### What you need to do
According to the forum post about zeroing load cell data, what is the name of the function that was written to fix the problem?

*** Opening Study text ***

• posted

Dear Group,
y
| * * * * ------ Load cell calibration data
| * *
| * *
| *-- Pt. a *
0 |______________* --Pt. b ______ x
|
|
Figure 1
In Figure 1 you have a set of load cell data. The thing is, the
beginning and end points (Pt. and Pt. b) are above the "y" axis and
away from the "x" axis i.e. they are not zeroed.
The following function was written to fix this problem, but it has an
inherent flaw. The flaw can be demonstrated by Figure 1, point a > b,
the script subtracts the gap between Pt. a and the "x" axis but this
only adds the problem onto the end of Pt. b. How can you solve either
the problem with this script or the problem in general?
function [zeroed_x,zeroed_y] = zero_xy_v2(x,y),
length_x = length(x);
a = x(1); %first value of x
b = x(length_x); %last value of x
%-----------------------------
%Zero "X_axis"
%-----------------------------
zeroed_x = x;
% if a == b,
%
% if a == 0,
% zeroed_x = x;
% elseif a > 0,
% zeroed_x = x - a;
% else %a < 0
% zeroed_x = x + a;
% end
%
% elseif ((a == 0) & (b > 0)),
% zeroed_x = x - b;
%
% elseif ((a > 0) & (b == 0)),
% zeroed_x = x - a;
%
% elseif ((a < 0) & (b > 0)),
% zeroed_x = x - (b + a);
%
% elseif ((a > 0) & (b < 0)),
% zeroed_x = x - (b + a);
%
% elseif ((a > 0) & (b > 0)),
% if a > b,
% zeroed_x = x - a;
% else %b > a
% zeroed_x = x - b;
% end
%
% else %((a < 0) & (b < 0))
%
% if a > b,
% zeroed_x = x - a;
% else %b < a
% zeroed_x = x - b;
% end
%
% end
%-----------------------------
%Zero "Y_axis"
%-----------------------------
clear a b;
length_y = length(y);
a = y(1); %first value of y
b = y(length_y); %last value of y
if a == b,
if a == 0,
zeroed_y = y;
elseif a > 0,
zeroed_y = y - a;
else %a < 0
zeroed_y = y + a;
end
elseif ((a == 0) & (b > 0)),
zeroed_y = y - b;
elseif ((a > 0) & (b == 0)),
zeroed_y = y - a;
elseif ((a < 0) & (b > 0)),
zeroed_y = y - (b + a);
elseif ((a > 0) & (b < 0)),
zeroed_y = y - (b + a);
elseif ((a > 0) & (b > 0)),
if a > b,
%zeroed_y = y - a;
%--------------------------------------------------------
%This was my first effort to fix the problem on one part of
the script - you can see why
%I left it!

*** Closing Study text ***
*** Opening Extracted records ***

DFT results

| Crystal | Space group | System | Functional | Remark | Result |
|---|---|---|---|---|---|
| PbCdBr4 | P2/m | - | rev-vdW-DF2 | - | mean layer spacing 6.259 Å |
| In₂Al₂AsPSb₂ | Pm, monoclinic | - | DFT (PBE) | - | volume 29.0 Å³ per atom |
| PtCu6 | C2/m | - | DFT (PBE) | - | lowest ω_opt(Γ) (< 0 if imaginary) 78.47 cm^-1 |
| ordered Ge₀.₅Si₀.₅O₂ | C2, monoclinic | bismuth replacing germanium, 1 in 6 | hybrid DFT (HSE06) | - | theoretical widest DOS gap near the Fermi level E_F 3.108 eV; theoretical HOMO-LUMO energy gap ΔE_HL 1.581 eV; total spin magnetic moment of the cell 1 Bohr magnetons; largest local magnetic moment (spin contribution) 0.199 Bohr magnetons |
| (112̄0)-oriented WC-type NbN surface | - | 14.8 Å film | DFT (PBE) | - | electronic density of states near the Fermi level (within about 0.2 eV) 0.357 states/eV per atom |
| FePt₂Hg | P4/mmm, tetragonal | neutral mercury vacancy, 32-atom cell | DFT (PBE) | - | electronic density of states near the Fermi level (within about 0.4 eV) 0.653 states/eV per atom; near-E_F spin polarization -46.82 %; largest local magnetic moment (spin contribution) 3.167 Bohr magnetons |
| (0001)-oriented MgAl₂ surface | P3̄m1, trigonal | 14.3 Å film | DFT (PBE) | - | vacuum work function 4.11 eV |
| (001)-oriented orthorhombic perovskite NaMgF₃ surface | - | 10.7 Å film | HSE06@PBE | - | theoretical E_g 8.15 eV |
| Sc2AlIn3N6 | C2/m | - | DFT (LDA) | - | ΔH_f -0.99 eV atom⁻¹ |
| Hf₅GaSn₃ | P6₃/mcm, hexagonal | scandium replacing hafnium (8-fold site), 1 in 20 | DFT (PBE) | doubtful: it includes the strain energy of another functional's geometry | substitution energy -0.21 eV |
| ordered GaSe₀.₆₂₅S₀.₃₇₅ | P3m1, trigonal | - | PBE+D3(BJ) | - | lattice parameter a 3.706 Å; c lattice constant 31.37 Å |
| (010)-oriented TaNbAsP surface | Imm2, orthorhombic | 3.4 Å film | rev-vdW-DF2 | - | valence band maximum below the vacuum level 5.05 eV |
| karelianite (V₂O₃) | - | - | DFT (PBEsol) | doubtful | electronic density of states near the Fermi level (within about 0.2 eV) 0.303 states/eV per atom; near-E_F spin polarization 19.82 % |
| rutile IrO₂ | - | rhodium replacing iridium, 1 in 8 | DFT (PBEsol) | doubtful | substitution energy -0.31 eV |
| ordered W₀.₅Mo₀.₅N | P6₃/mmc, hexagonal | neutral tungsten vacancy, under +0.75% of biaxial strain in the (0001) plane (on the ordered crystal's own axes), 32-atom cell | DFT (PBE) | - | average outward displacement of the defect's nearest neighbors 0.001 Å; max. displacement of host atoms 0.113 Å |
| spinel CdGa₂O₄ | - | silicon replacing gallium, 1 in 8 | DFT (PBE) | - | substitution energy -0.88 eV |
| CdCl2 | R-3m | sheet, 1 layer | SCAN | - | electron effective mass m* 0.47 m₀ |
| ordered Sc₀.₅Ga₀.₅N | P3m1, trigonal | - | r2SCAN+D3(BJ) | - | hole effective mass (harmonic mean over directions) 2.561 m₀; shear modulus (VRH average) 62.32 GPa; Hill Young's modulus E_H 166.0 GPa; elastic modulus C11 270.7 GPa; elastic modulus C12 124.3 GPa; elastic modulus C13 123.8 GPa |
| GaAlSbAs | R3m, rhombohedral | - | DFT (PBE) | doubtful: the cell and its end members may not have kept one structure | enthalpy of mixing ΔH_mix from the R3m end members GaAlSb₂ and GaAlAs₂ 22.10 meV/atom |
| (112̄0)-oriented HfMoN₂ surface | P6̄m2, hexagonal | 3.6 Å film | DFT (PBEsol) | - | electronic density of states near the Fermi level (within about 0.2 eV) 0.623 states/eV per atom |
| alumotantite (AlTaO₄) | - | (010) surface, 16.9 Å film | HSE06@PBE | - | theoretical E_g 5.23 eV |
| PdNi | Pmmn, orthorhombic | - | DFT (PBE) | - | theoretical E_g 0.00 eV |
| ordered Hf₀.₇₅Zr₀.₂₅O₂ | Amm2, orthorhombic | neutral hafnium self-interstitial, 24-atom cell, from the pure elements | rSCAN | doubtful: it includes the strain energy of another functional's geometry | defect formation energy 4.46 eV |
| CsRbSnCl₆ | F4̄3m, cubic | - | DFT (PBE) | - | bulk modulus B 9 GPa |
| (001)-oriented CuAuSn surface | I4/mmm, tetragonal | 12.8 Å film | DFT (r2SCAN) | - | vacuum work function 4.62 eV |
| (001)-oriented Ag₂Cd surface | Immm, orthorhombic | 9.0 Å film | DFT (PBEsol) | doubtful: it includes the strain energy of another functional's geometry | specific surface energy 1.08 J/m² |
| NaBiS₂ | - | (112̄0)-oriented film, about 8 Å thick ({110} on the underlying cubic axes), with Y for the outermost Bi | hybrid DFT (HSE06) | - | electron affinity 2.03 eV |
| ordered Sn₀.₁Ge₀.₇Si₀.₂ | Cm, monoclinic | neutral tin vacancy, 40-atom cell, from the pure elements | DFT (PBEsol) | - | defect formation energy 1.67 eV |
| ZrRuSi₂ | Pmc2₁, orthorhombic | - | DFT (r2SCAN) | - | electronic density of states near the Fermi level (within about 0.2 eV) 0.433 states/eV per atom |
| (110)-oriented Cs₂NiF₆ surface | Fm3̄m, cubic | 12.5 Å film | DFT (PBEsol) | - | mean NN distance 2.070 Å; geometric slab thickness excluding atomic radii 11.67 Å; minimum nearest-neighbour distance 1.781 Å |
| Sc4Fe3CoRh4 | P2/m | - | DFT (PBE) | - | average distance from Fe to its 6 nearest neighbors 2.492 Å; average distance from Co to its 6 nearest neighbors 2.510 Å |
| Sb2Se2Te | R3m | sheet, 2 layers | hybrid DFT (HSE06) | doubtful | electron affinity 5.22 eV |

La<sub>6</sub>Pd<sub>3</sub>PtGe<sub>4</sub> in C2 by HSE06 → formation energy per atom -1.01 eV/atom
Sc<sub>3</sub>PdO, (100) surface slab, about 9 Å thick (on the ordered crystal's own axes), with Bi for the outermost Sc by r²SCAN → near-Fermi-level density of states (DOS, window half-width ≈ 0.2 eV) 0.590 states/eV per atom
In2Ga5AlP8 in P3m1, neutral P vacancy (site 6 of 8), 48-atom cell by PBE0 (remark: doubtful) → computed energy gap between occupied and unoccupied states 0.000 eV, total spin magnetic moment of the cell 1 μ_B
SrLaCoH<sub>6</sub>(110) surface in F-43m, 5.1 Å film by HISS (remark: doubtful) → electron affinity 2.48 eV
2H-niobium diselenide, Sc incorporated on the Nb sublattice, 12.5% Sc by rVV10 (remark: doubtful: the cells may differ in a second way, such as a distortion that only some of them made, so their differences needn't come from the stated change) → near-Fermi-level density of states (DOS, window half-width ≈ 0.4 eV) 0.629 states/eV per atom
La<sub>3</sub>AgO<sub>6</sub>(110) surface in P2/m, 9.5 Å film by PBEsol → surface energy γ 0.70 J/m^2
BaCaPt in P4/nmm by BEEF-vdW (remark: doubtful) → near-Fermi-level density of states (DOS, window half-width ≈ 0.2 eV) 0.527 states/eV per atom
Ir3Ni in I4/mmm, (100) surface, 9.4 Å film by PBEsol → work function Φ 5.52 eV
HgGeS in Pmn2<sub>1</sub> by BEEF-vdW (remark: doubtful: it relaxed to a cell whose proportions differ from the given one's by over 8%) → cell volume per atom 29.8 Å3/atom
Ge2S3Se, sheet by HSE12 → computed VBM–CBM gap 1.08 eV
LaNbSi3 in P63/mmc, neutral Nb vacancy, 30-atom cell by HSE06 → near-Fermi-level density of states (DOS, window half-width ≈ 0.4 eV) 0.332 states/eV per atom
titanium orthosilicate (TiSiO<sub>4</sub>) in Pmmm by rigid-ion Morse (force field) → cell volume per atom 9.4 Å3/atom
MoRh<sub>3</sub>Al<sub>2</sub>(110) surface in P4/mmm, 4.0 Å film by r2SCAN+rVV10 → work function Φ 4.78 eV
Cu2HfP2 in P-3m1, (0001) surface, 12.1 Å film by HSE06 → computed VBM–CBM gap 0.00 eV
PuB12 in Fm-3m, (001) surface, 7.4 Å film by r²SCAN → work function Φ 5.23 eV
Ba6NiCu in P-31c, (11-20) surface, 7.6 Å film by r²SCAN → work function Φ 2.26 eV
TiRu<sub>3</sub>P<sub>2</sub> in Pmc2<sub>1</sub>, neutral antisite Ru on the P sublattice (next to 8 Ru and 1 Ti), 24-atom cell by HISS → near-Fermi-level density of states (DOS, window half-width ≈ 0.4 eV) 0.253 states/eV per atom
cinnabar-type mercury selenide in P3<sub>2</sub>21 by PBEsol+D3 → computed max. energy gap near E<sub>F</sub> 0.802 eV, computed energy gap between occupied and unoccupied states 0.802 eV [measured: HgSe (F-43m): band gap 0.0 eV (zero-gap material)]
RbHS in R3m, (11-20) surface, 10.3 Å film by HSE12s (remark: doubtful: it includes the strain energy of another functional's geometry) → surface energy γ 0.18 J/m^2
Li<sub>2</sub>CaHfF<sub>8</sub> in I-4, O incorporated on the F sublattice (next to 1 Hf and 1 Li), 1 in 32 by r²SCAN → total spin magnetic moment of the cell 1 μ_B, largest on-site spin moment 0.819 μ_B
Sc<sub>8</sub>Ir<sub>2</sub>CuAu<sub>3</sub>In<sub>2</sub> in Pm by PBEsol → near-Fermi-level density of states (DOS, window half-width ≈ 0.4 eV) 0.653 states/eV per atom, maximum zone-centre phonon frequency ω<sub>max</sub> of the modelled cell 263.5 1/cm, enthalpy of mixing ΔH<sub>mix</sub> from the R-3m end members Sc<sub>4</sub>IrCu<sub>2</sub>In and Sc<sub>4</sub>IrAu<sub>2</sub>In 0.936 meV atom⁻¹
InVSe2 in P-6m2, Zn substituting for In, 1 in 9 by HSE06 → substitutional energy 0.50 eV
epsilon-indium monoselenide, Re incorporated on the In sublattice (site 2 of 2), 1 in 16 by r²SCAN (remark: doubtful) → computed energy gap between occupied and unoccupied states 0.338 eV
InGaAl2S6 in C2/c, neutral S vacancy (next to 1 Al, 1 Ga and 1 In), 40-atom cell, from the pure elements by r²SCAN → formation energy 2.19 eV
Pt2Cu5Zn in Pbam, neutral Zn-on-Pt antisite, 32-atom cell, from the pure elements by r²SCAN → formation energy 0.76 eV
epsilon-dititanium nitride in P4<sub>2</sub>/mnm by HSE06 (remark: doubtful: it includes the strain energy of another functional's geometry) → formation energy per atom -1.43 eV/atom [measured: formation enthalpy -397.4 kJ/mol, or -1.373 eV/atom (handbook value quoted as experimental)]
TiMoS<sub>3</sub>Te in P3m1, Bi incorporated on the Mo sublattice (next to 6 S), 1 in 6 by OFR2 → near-Fermi-level density of states (DOS, window half-width ≈ 0.4 eV) 0.453 states/eV per atom
Co3Al in P-6m2, (11-20) surface, 3.8 Å film by r²SCAN (remark: doubtful: it includes the strain energy of another functional's geometry) → surface energy γ 2.17 J/m^2
MgScTiS<sub>4</sub> in Imma, neutral vacancy on the Mg sublattice, 28-atom cell by PBEsol+DMFT (remark: doubtful: differences from other cells or methods may come from unequal k-meshes, smearings or other settings) → max. d-shell μ<sub>inst</sub> 1.478 μ_B
CoAl<sub>4</sub> in I4/mmm, neutral C interstitial defect, 25-atom cell by HSEsol → near-Fermi-level density of states (DOS, window half-width ≈ 0.4 eV) 0.289 states/eV per atom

*** Closing Extracted records ***

### Response for this exercise
zero_xy_v2